Does consumer consume from replica partitions if multiple consumers running under same consumer group?

I am writing a kafka consumer application. I have a topic with 4 partitions - 1 is leader and 3 are followers. Producer uses key to identify a partition to push a message.
If I write a consumer and run it on different nodes or start 4 instances of same consumer, how message consuming will happen ? Does all 4 instances will get same messages ?
What happens in the case of multiple consumer(same group) consuming a single topic?
Do they get same data?
How offset is managed? Is it separate for each consumer?
I would suggest that you read at least first few chapters of confluent's definitive guide to kafka to get a priliminary understanding of how kafka works.
I've kept my answers brief. Please refer to the book for detailed explanation.
How offset is managed? Is it separate for each consumer?
Depends on the group id. Only one offset is managed for a group.
What happens in the case of multiple consumer(same group) consuming a single topic?
Consumers can be multiple - all can be identified by the same or different groups.
If 2 consumers belong to the same group, both will not get all messages.
Do they get same data?
No. Once a message is sent and a read is committed, the offset is incremented for that group. So a different consumer with the same group will not receive that message.
Hope that helps :)
What happens in the case of multiple consumer(same group) consuming a single topic?
Answer: Producers send records to a particular partition based on the record’s key here. The default partitioner for Java uses a hash of the record’s key to choose the partition. When there are multiple consumers in same consumer group, each consumer gets different partition. So, in this case, only single consumer receives all the messages.
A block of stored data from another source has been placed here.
{"formula": "amorphous oxide with a metal composition of In:Ga:Zn = 2:1:1", "case": "O atom (of a hydroxyl; neighbours Ga at 1.95 Å (which has 4 O), Zn at 2.08 Å (4 O), Zn at 2.10 Å (5 O); H at 0.992 Å; 0.99 Å from the defect) at interstitial H (charge -1; as a hydroxyl; nearest metals Ga at 2.3 Å, Ga at 2.4 Å, Zn at 2.6 Å, Zn at 2.6 Å and Zn at 2.6 Å)", "xc": "r2SCAN", "remark": "not checked against measurements; a learned potential made the glass; it may ionize in a larger cell; metals trap two of the electrons, and in HSE06 such forms are almost never as stable as charge +1; without the cell's charged background, about 0.2 eV higher per unit of positive charge; with the core hole its sign may differ", "initial-state O 1s core-level binding energy shift relative to the O average in the defect-free film [eV]": 1.03, "change in the atom's initial-state O 1s binding energy on introducing the defect [eV]": 1.15}
{"formula": "a-Si3N4 with 4.3 NH2/nm² and 4.3 NH/nm²", "case": "reaction N-H* + Hf(NMe2)4 → N-Hf(NMe2)3* + HNMe2 (Hf(NMe2)4 = tetrakis(dimethylamido)hafnium) at a full inhibitor layer of trichloro(propyl)silane (bound by Si(nPr)Cl3 + H* → SiC3H7Cl2* + HCl; 2.6 per nm²), 1.16 nm² periodic slab, gas held at 10 Pa", "xc": "transition-state theory on optB88-vdW//r2SCAN+rVV10", "remark": "not checked against measurements; an unconfirmed saddle; its edge-sharing tetrahedra may be unusually reactive; one patch of a glass that a learned potential made; the separated products may be too high; the slab has a lower form; with estimated vibrations", "base-10 logarithm of the per-site net rate in s⁻¹ at 150 °C, assuming no competing reactions": -24.4, "base-10 logarithm of the per-site net rate in s⁻¹ at 250 °C, assuming no competing reactions": -21.0, "base-10 logarithm of the per-site net rate in s⁻¹ at 350 °C, assuming no competing reactions": -18.7}
{"formula": "adsorbed CHCHCHCHCHC on Si-terminated tetragonal MoSi2(112)", "xc": "rev-vdW-DF2", "total net Bader charge summed over the adsorbate atoms [e]": -2.30, "ΔΦ (after minus before adsorption) at one adsorbate per 1.24 nm² [eV]": -0.35, "harmonic ν_max of the adsorbate [cm⁻¹]": 3067}
{"formula": "SiH2 adsorbed on clean cubic TaN(100) (distorted)", "case": "associative (non-dissociative) adsorption at 0.65 nm⁻²", "xc": "rev-vdW-DF2", "remark": "the same calculation in r2SCAN+rVV10 missed its lab check; the thin slab distorts; the surface is metastable, as it has a lower form; a bond of the surface opens", "adsorption energy, defined as E(adsorbate/surface) − E(surface) − E(free adsorbate) [eV]": -3.76}
{"formula": "gas-phase reaction HN(CH3)2 + Si(O)(OSiH3)2 → Si(OH)(OSiH3)2(N(CH3)2)", "case": "second reactant: a molecular model of a silanone, which is an Si=O; surface modeled: silica", "xc": "r2SCAN-D4//ωB97X-D3(BJ)", "remark": "not checked against measurements", "ΔH_rxn at 298 K [kJ mol⁻¹]": -254.8}
{"formula": "La3TiSb5", "sg": "P6_3/mcm", "case": "DFT-r2SCAN optimised crystal structure", "xc": "LAK + Boltzmann transport with a constant relaxation time", "remark": "the same calculation in r2SCAN missed its lab check on Hall coefficients for a constant mean free path; without dispersion, so weakly bound layers or chains may lie too far apart; the mean Hall coefficient's sign depends on the scattering that is assumed; so anisotropic that a polycrystal's value can lie far from the mean", "low-field Hall coefficient R_0 for H ∥ a at T = 295 K [×10⁻¹⁰ m³/C]": 9.53, "ordinary weak-field Hall coefficient at 295 K with the field along the c axis (negative for electron-like carriers) [×10⁻¹⁰ m³/C]": -1.69, "direction-averaged ordinary low-field Hall coefficient R_H at 295 K (negative for electrons) [×10⁻¹⁰ m³/C]": 5.79}
{"formula": "a-InGaZnO4", "case": "hydroxyl's O at interstitial H (charge -1; with two electrons trapped on metals)", "xc": "r2SCAN", "remark": "such values missed their lab check; a learned potential made the glass; some sites may ionize in a larger cell; some sites aren't minima in HSE06; most sites include a lasting rearrangement of the glass; most sites are probably less stable than at charge +1", "¹⁷O C_Q magnitude (mean of the 7 sites with 1 Ga and 1 Zn neighbors) [MHz]": 5.48, "¹⁷O C_Q magnitude (mean of the 3 sites with 1 Ga and 2 Zn neighbors) [MHz]": 5.59, "¹⁷O C_Q magnitude (mean of the 5 sites with 2 In and 1 Zn neighbors) [MHz]": 5.28, "¹⁷O C_Q magnitude (mean of the 11 sites with 1 In and 1 Ga neighbors) [MHz]": 6.09, "size of the quadrupole coupling C_Q of ¹⁷O (mean over the 5 sites where it's bonded to 1 In, 1 Ga and 1 Zn) [MHz]": 5.46, "¹⁷O C_Q magnitude (mean of the 3 sites with 1 In and 1 Zn neighbors) [MHz]": 6.37}
{"formula": "gaseous Ta(NEt)(OMe)3", "xc": "PBE0-D3(BJ)", "molecular dipole moment [D]": 1.09, "ε_HOMO [eV]": -6.84, "calculated HOMO-LUMO energy gap [eV]": 6.53, "zero-point vibrational correction [kJ mol⁻¹]": 514.8, "S°_298 [J/(mol K)]": 539, "harmonic wavenumber of the strongest infrared band [cm⁻¹]": 1168}
{"formula": "amorphous SiO2 film surface with an areal OH density of 4.1/nm²", "case": "reaction O-[C4H12NSi]* + Ru(EtCp)2 → O-Ru(EtCp)* + [C4H12NSi]EtCp (Ru(EtCp)2 = bis(ethylcyclopentadienyl)ruthenium) at a full inhibitor layer of bis(dimethylamino)dimethylsilane (bound by SiMe2(NMe2)2 + H* → SiC4H12N* + C2H7N; 2.1 per nm²), less one molecule per cell,, surface cell area 1.45 nm²", "xc": "rev-vdW-DF2//r2SCAN+rVV10", "remark": "not checked against measurements; one patch of a glass that a learned potential made; the reference layer relaxed to a lower form; the slab has a lower form", "reaction energy to the adsorbed products, relative to the separated reactants [eV]": 2.35, "reaction energy including product desorption, relative to the separated reactants [eV]": 3.45}
{"formula": "amorphous Al2O3 film surface with an areal OH density of 7.2/nm²", "case": "1-hexyne adsorbed, 1.11 nm² periodic slab, gas held at 10 Pa", "xc": "transition-state theory on optB88-vdW//r2SCAN+rVV10", "remark": "not checked against measurements; includes a surface proton's move; one patch of a glass that a learned potential made; the slab has a lower form", "log10(θ) at adsorption-desorption equilibrium for the intact molecule, 250 °C, reactions ignored": -4.4}
{"formula": "amorphous oxide with a metal composition of In:Ga:Zn = 2:1:2", "case": "Zn atom (with a share of the trapped electrons; neighbours O at 1.94, 2.00 and 2.04 Å; nearest metal Zn at 2.46 Å; 4.22 Å from the defect) at interstitial H (charge -1; as a hydroxyl; nearest metals Ga at 2.4 Å, Zn at 2.4 Å, Zn at 2.6 Å, Zn at 2.7 Å and Zn at 2.9 Å)", "xc": "HSE06 on r2SCAN geometries", "remark": "such values missed their lab check; a learned potential made the glass; metals trap two of the electrons, and in HSE06 such forms are almost never as stable as charge +1; includes a lasting rearrangement of the glass", "nuclear quadrupole coupling constant C_Q of ⁶⁷Zn [MHz]": -15.3, "quadrupolar asymmetry": 0.72}
{"formula": "reaction Ru(C6H6)(chd)* → Ru(cyclo[CH2CHCHCHCHCH])(C6H6)* + H* on Ru(0001) precovered with 7.5 O per nm²", "case": "1.59 nm² cell, chd: 1,3-cyclohexadiene", "xc": "RPBE//rev-vdW-DF2", "remark": "the reactant is unbound in this method, so this means little", "activation energy from the adsorbed reactant [eV]": 0.99}
{"formula": "anatase (TiO2)", "case": "diffusion of interstitial Cu, path: the lowest for long-range travel, charge +2", "xc": "r2SCAN", "remark": "not checked against measurements", "activation barrier for hopping [eV]": 0.92, "volume of migration, defined as +∂E_m/∂p [Å3]": 1.3}
{"formula": "layered hexagonal ZnO co-doped with 16.7 cat% Na and 16.7 cat% Al, held flat", "case": "zero external stress, random alloy modelled by one Zn32Na8Al8O48 SQS", "xc": "PBEsol", "remark": "not checked against measurements", "a-axis length [angstrom]": 3.464, "c-axis lattice constant [angstrom]": 4.353}
{"formula": "interstitial F atom at the TiN(111)/Al3Sc(111) coincidence interface with Ti termination on the TiN side", "case": "interfacial solute density of one atom per 0.87 nm², 1:4 surface cells in coincidence at 0°, TiN side strained by -3.4% and -3.4%", "xc": "PBEsol", "remark": "the same calculation in r2SCAN missed its lab check; an idealized interface, with no sites tried inside the TiN; the conductor would break within itself first", "solute-induced change in the work of separation per solute atom in the Rice-Wang model, solute on the Al3Sc side after fracture (negative = embrittling) [eV]": -1.92}
{"formula": "CHF3/Si(100)-p(2×2), clean surface with buckled dimers", "case": "associative (non-dissociative) adsorption at 0.85 nm⁻²", "xc": "RPBE-D3//r2SCAN+rVV10", "remark": "the same calculation in r2SCAN+rVV10 missed its lab check", "adsorption energy, defined as E(adsorbate/surface) − E(surface) − E(free adsorbate) [eV]": -0.16}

When the consumer which is receiving messages goes down, group coordinator (one of the brokers in the cluster) triggers rebalance and then that partition is assigned to one of the available consumer.
Do they get same data?
Answer: If consumer commits consumed messages to partition and goes down, so as stated above, rebalance occurs. The consumer who gets this partition, will not get messages. But if consumer goes down before committing its then the consumer who gets this partition, will get messages.
How offset is managed? Is it separate for each consumer?
Answer: No, offset is not separate to each consumer. Partition never gets assigned to multiple consumers in same consumer group at a time. The consumer who gets partition assigned, gets offset as well by default.